* [WHAT YOU WILL DO] Could you copy, exactly as written, every line from the first line of the records through the one containing "S -4.07 -2.697 6.813"?

DATA EXCERPTS Start Marker

Relaxed structures: CuGaSSe

One point defect at a time was put into strained CuGaSSe: S vacancy; Se vacancy; S-on-Se antisite. The perfect cell has 32 atoms. Its lattice was held, and the atoms relaxed.

A neutral S vacancy in CuGaSSe (Cc), under +0.75% of biaxial strain in the (001) plane ({001} on the underlying tetragonal axes), 32-atom cell, relaxed in PBE:
31
Lattice="-5.5643 5.5624 0 -2.7522 -8.3175 5.4194 2.8045 8.3698 5.4192" pbc="T T T"
S -1.417 0.019 1.385
Se -4.229 2.787 1.407
Ga -2.75 4.61 2.371
Ga -2.828 -1.285 2.743
Cu -5.507 1.166 2.806
Cu -0.091 1.323 2.76
Se -1.499 2.941 3.921
Se -1.322 -2.739 4.04
S -4.181 5.661 4.025
S 1.438 5.53 4.078
Se -1.369 8.334 4.075
S -4.218 -0.135 4.211
Cu -2.493 -4.497 5.058
Cu -2.986 1.482 5.268
Ga 0.02 4.177 5.39
Ga -5.422 4.255 5.399
Cu -2.951 6.987 5.42
Cu -2.95 12.534 5.447
Ga 0.064 9.788 5.467
Ga -5.422 -1.746 5.782
Se -1.371 0.152 6.685
S -4.125 2.847 6.749
Se -6.926 -0.014 6.814
Se -1.415 5.617 6.769
S -4.141 8.414 6.771
Ga -5.495 1.503 8.086
Ga 0.088 1.505 8.142
Cu -2.759 4.089 8.128
Cu -2.294 -1.107 8.459
S -1.368 2.825 9.466
Se -4.148 5.538 9.52

A neutral Se vacancy in CuGaSSe (Cc), under +0.75% of biaxial strain in the (001) plane ({001} on the underlying tetragonal axes), 32-atom cell, relaxed in PBE:
31
Lattice="-5.5643 5.5624 0 -2.7522 -8.3175 5.4194 2.8045 8.3698 5.4192" pbc="T T T"
S -1.394 0.001 1.374
Se -3.983 2.89 1.539
Cu -5.211 6.423 2.442
Cu -5.582 1.302 2.537
Ga -2.79 -1.339 2.704
Ga -2.28 4.206 3.107
Se -1.358 -2.798 4.043
S -4.253 0.007 3.989
S -4.033 5.559 4.118
S 1.468 5.66 4.089
Se -1.339 8.375 4.102
Ga -0.243 4.269 5.051
Cu -2.914 -4.104 5.43
Ga -5.46 4.218 5.375
Ga -5.481 -1.397 5.457
Cu -2.968 7.112 5.469
Ga 0.103 9.837 5.464
Cu -2.808 12.533 5.527
Cu -3.221 1.138 5.617
S -4.312 8.543 6.615
Se -1.362 0.109 6.714
Se -1.466 5.654 6.745
S -4.07 -2.697 6.813
Se -6.978 0.044 6.813
S -4.143 2.834 6.774
Cu -2.669 -1.433 8.129
Ga 0.065 1.603 8.072
Cu -2.729 4.082 8.123
Ga -5.52 1.519 8.179
S -1.329 2.872 9.486
Se -4.146 5.602 9.461

A neutral S-on-Se antisite in CuGaSSe (Cc), under +0.75% of biaxial strain in the (001) plane ({001} on the underlying tetragonal axes), 32-atom cell, relaxed in PBE:
32
Lattice="-5.5643 5.5624 0 -2.7522 -8.3175 5.4194 2.8045 8.3698 5.4192" pbc="T T T"
S -1.362 0.04 1.386
Se -4.179 2.799 1.373
Ga -2.753 -1.31 2.708
Cu -5.535 1.232 2.699
Ga -2.729 4.232 2.748
Cu -0.051 1.343 2.801
Se -1.352 -2.799 4.062
S -4.124 0.034 4.072
S -1.356 2.83 4.06
S -4.144 5.594 4.059
S 1.431 5.585 4.069
Se -1.346 8.335 4.063
Cu -2.817 1.515 5.32
Cu -2.898 -4.134 5.424
Ga -5.455 -1.354 5.439
Ga -5.461 4.213 5.418
Ga 0.064 4.184 5.379
Cu -2.916 6.999 5.406
Ga 0.107 9.771 5.429
Cu -2.913 12.563 5.435
Se -1.391 0.065 6.75
S -4.109 2.828 6.749
S -4.117 -2.747 6.796
Se -6.95 0.045 6.797
Se -1.393 5.605 6.756
S -4.149 8.391 6.755
Cu -2.703 -1.499 8.121
Ga -5.49 1.51 8.121
Ga 0.053 1.499 8.128
Cu -2.722 4.053 8.121
S -1.325 2.836 9.488
Se -4.106 5.576 9.488

Relaxed point defects in IrRh5Co6Ta4 (I-4m2)

Each is one defect in a periodic cell, named by the atoms that it adds and removes. Nearby atoms may have rearranged, and its site needn't be the most stable one. Unless it was free, the lattice is the bulk crystal's, which may come from another functional.

One interstitial H atom (Co18HIr3Rh15Ta12, net moment 17.6 μB), relaxed in r2SCAN with the lattice free:
49
Lattice="-7.5736 0 0 3.7868 3.7868 11.2449 15.1473 15.1473 22.4898" pbc="T T T"
Ta -5.684 1.885 3.747
Ta -1.891 1.885 3.747
Co -0.001 1.932 5.616
Co -0.001 3.782 7.41
Rh -3.788 3.782 7.488
Rh -1.888 3.782 9.366
Rh 1.886 3.782 9.366
Rh -0.001 5.669 9.374
Co 3.786 5.71 9.373
Ta -1.887 5.673 11.251
Ta 1.884 5.673 11.251
Rh -0.001 7.569 11.251
Co -0.001 5.634 13.132
Rh 3.786 5.687 13.131
Rh 1.904 7.569 13.122
Rh 5.668 7.569 13.122
Ir -0.001 7.569 14.992
Ta 1.895 9.465 14.992
Ta 5.676 9.465 14.992
Co 3.786 7.569 15.12
Co 1.934 7.569 16.852
Co 5.638 7.569 16.852
Co 3.786 9.419 16.861
Rh 7.573 9.473 16.863
Ta 1.895 9.454 18.734
Ta 5.677 9.454 18.734
Ir 3.786 11.356 18.732
Co 7.573 11.356 18.784
Co 5.714 11.356 20.611
H 7.573 11.356 20.615
Co 9.431 11.356 20.611
Co 7.573 13.214 20.618
Rh 11.359 13.256 20.619
Co 7.573 11.356 22.445
Ta 9.474 13.251 22.496
Ta 13.245 13.251 22.496
Ir 7.573 15.142 22.497
Co 11.359 15.142 22.575
Rh 7.573 13.237 24.376
Co 11.359 13.29 24.377
Co 9.509 15.142 24.368
Co 13.21 15.142 24.368
Co 11.359 15.142 26.109
Rh 7.573 15.142 26.237
Rh 9.478 15.142 28.098
Rh 13.241 15.142 28.098
Rh 11.359 17.024 28.108
Ta 13.255 17.044 29.978
Ta 17.037 17.044 29.978

Relaxed point defects in SbV5Zn6Li6O24 (P1)

Each is one defect in a periodic cell, named by the atoms that it adds and removes. Nearby atoms may have rearranged, and its site needn't be the most stable one. Unless it was free, the lattice is the bulk crystal's, which may come from another functional.

One O vacancy (Li12O47Sb2V10Zn12), relaxed in PBEsol:
83
Lattice="-6.0958 3.6808 -7.4788 5.4132 -4.7154 -7.4842 4.733 -17.8233 -14.9683" pbc="T T T"
O 2.442 -17.383 -27.159
Zn 3.025 -17.492 -25.325
O 3.642 -15.834 -24.512
Li 5.784 -18.542 -23.927
V 4.13 -15.92 -22.858
O 5.443 -17.026 -22.735
O 1.325 -13.868 -22.654
O 4.627 -14.402 -22.261
O 0.608 -11.221 -22.136
V 1.864 -12.38 -21.991
O 2.834 -16.515 -21.913
Li 1.147 -15.587 -21.659
Zn 0.282 -9.743 -20.929
Sb 8.7 -19.487 -20.707
O 7.071 -18.568 -20.508
Li 5.27 -14.225 -20.378
O 2.281 -12.545 -20.328
O 0.776 -15.16 -19.762
O 4.273 -17.893 -19.54
O 1.573 -9.511 -19.479
O 3.909 -15.127 -19.284
Zn 2.289 -14.111 -19.151
Li 2.506 -11.104 -19.094
V 4.052 -16.608 -18.429
V 1.331 -8.195 -18.377
Li -1.617 -9.493 -18.173
O 8.24 -16.832 -18.125
O 3.545 -11.016 -17.508
O -0.133 -8.439 -17.527
O 5.335 -16.502 -17.303
O 2.128 -13.384 -17.342
O 2.613 -8.081 -17.257
O -0.588 -4.98 -17.332
Zn 6.879 -17.668 -17.046
O 4.904 -13.319 -16.805
V 3.428 -12.495 -16.628
Li 5.248 -15.05 -15.977
Li 2.465 -6.668 -15.849
Zn -0.491 -7.977 -15.683
O -2.207 -7.065 -15.39
O 4.702 -9.173 -15.135
O 3.599 -15.338 -14.996
O 3.155 -12.13 -14.97
O 0.449 -3.613 -15.045
O 0.853 -6.9 -14.885
O 6.236 -11.754 -14.408
Li 4.506 -10.881 -14.15
Zn 1.449 -12.178 -13.968
Zn -1.169 -3.841 -14.007
Sb 0.28 -6.111 -13.217
Li -2.81 -1.27 -12.867
O 1.429 -10.738 -12.685
O -1.276 -2.511 -12.644
O 4.717 -13.771 -12.515
O 1.947 -5.457 -12.512
O 4.164 -10.372 -12.289
O 0.144 -7.746 -12.187
O -4.231 -2.018 -11.77
Zn 5.671 -9.333 -11.678
V 2.666 -10.632 -11.497
V -0.022 -2.345 -11.467
Li 1.828 -4.867 -10.728
O 0.124 -3.849 -10.646
Zn 0.954 -7.959 -10.487
O 2.349 -9.348 -10.408
O -0.334 -1.068 -10.373
O 3.262 -3.751 -10.093
O 1.694 -6.433 -9.504
Zn -1.268 -4.546 -9.494
O -3.24 -0.253 -9.32
V -4.688 0.642 -9.201
Li 3.734 -9.102 -8.998
Zn 2.871 -3.329 -8.268
O 1.193 -2.416 -8.001
V 2.158 -6.525 -7.862
O 3.421 -7.7 -7.67
O 2.714 -5.016 -7.286
O -1.36 -1.778 -7.193
V -0.132 -2.954 -7.043
Zn -1.849 -0.369 -5.943
O 0.347 -3.104 -5.404
Li 0.911 -1.453 -4.486
O 1.6 -1.607 -2.646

DATA EXCERPTS End Marker

* [FINISHED EXERCISE]
Relaxed structures: CuGaSSe

One point defect at a time was put into strained CuGaSSe: S vacancy; Se vacancy; S-on-Se antisite. The perfect cell has 32 atoms. Its lattice was held, and the atoms relaxed.

A neutral S vacancy in CuGaSSe (Cc), under +0.75% of biaxial strain in the (001) plane ({001} on the underlying tetragonal axes), 32-atom cell, relaxed in PBE:
31
Lattice="-5.5643 5.5624 0 -2.7522 -8.3175 5.4194 2.8045 8.3698 5.4192" pbc="T T T"
S -1.417 0.019 1.385
Se -4.229 2.787 1.407
Ga -2.75 4.61 2.371
Ga -2.828 -1.285 2.743
Cu -5.507 1.166 2.806
Cu -0.091 1.323 2.76
Se -1.499 2.941 3.921
Se -1.322 -2.739 4.04
S -4.181 5.661 4.025
S 1.438 5.53 4.078
Se -1.369 8.334 4.075
S -4.218 -0.135 4.211
Cu -2.493 -4.497 5.058
Cu -2.986 1.482 5.268
Ga 0.02 4.177 5.39
Ga -5.422 4.255 5.399
Cu -2.951 6.987 5.42
Cu -2.95 12.534 5.447
Ga 0.064 9.788 5.467
Ga -5.422 -1.746 5.782
Se -1.371 0.152 6.685
S -4.125 2.847 6.749
Se -6.926 -0.014 6.814
Se -1.415 5.617 6.769
S -4.141 8.414 6.771
Ga -5.495 1.503 8.086
Ga 0.088 1.505 8.142
Cu -2.759 4.089 8.128
Cu -2.294 -1.107 8.459
S -1.368 2.825 9.466
Se -4.148 5.538 9.52

A neutral Se vacancy in CuGaSSe (Cc), under +0.75% of biaxial strain in the (001) plane ({001} on the underlying tetragonal axes), 32-atom cell, relaxed in PBE:
31
Lattice="-5.5643 5.5624 0 -2.7522 -8.3175 5.4194 2.8045 8.3698 5.4192" pbc="T T T"
S -1.394 0.001 1.374
Se -3.983 2.89 1.539
Cu -5.211 6.423 2.442
Cu -5.582 1.302 2.537
Ga -2.79 -1.339 2.704
Ga -2.28 4.206 3.107
Se -1.358 -2.798 4.043
S -4.253 0.007 3.989
S -4.033 5.559 4.118
S 1.468 5.66 4.089
Se -1.339 8.375 4.102
Ga -0.243 4.269 5.051
Cu -2.914 -4.104 5.43
Ga -5.46 4.218 5.375
Ga -5.481 -1.397 5.457
Cu -2.968 7.112 5.469
Ga 0.103 9.837 5.464
Cu -2.808 12.533 5.527
Cu -3.221 1.138 5.617
S -4.312 8.543 6.615
Se -1.362 0.109 6.714
Se -1.466 5.654 6.745
S -4.07 -2.697 6.813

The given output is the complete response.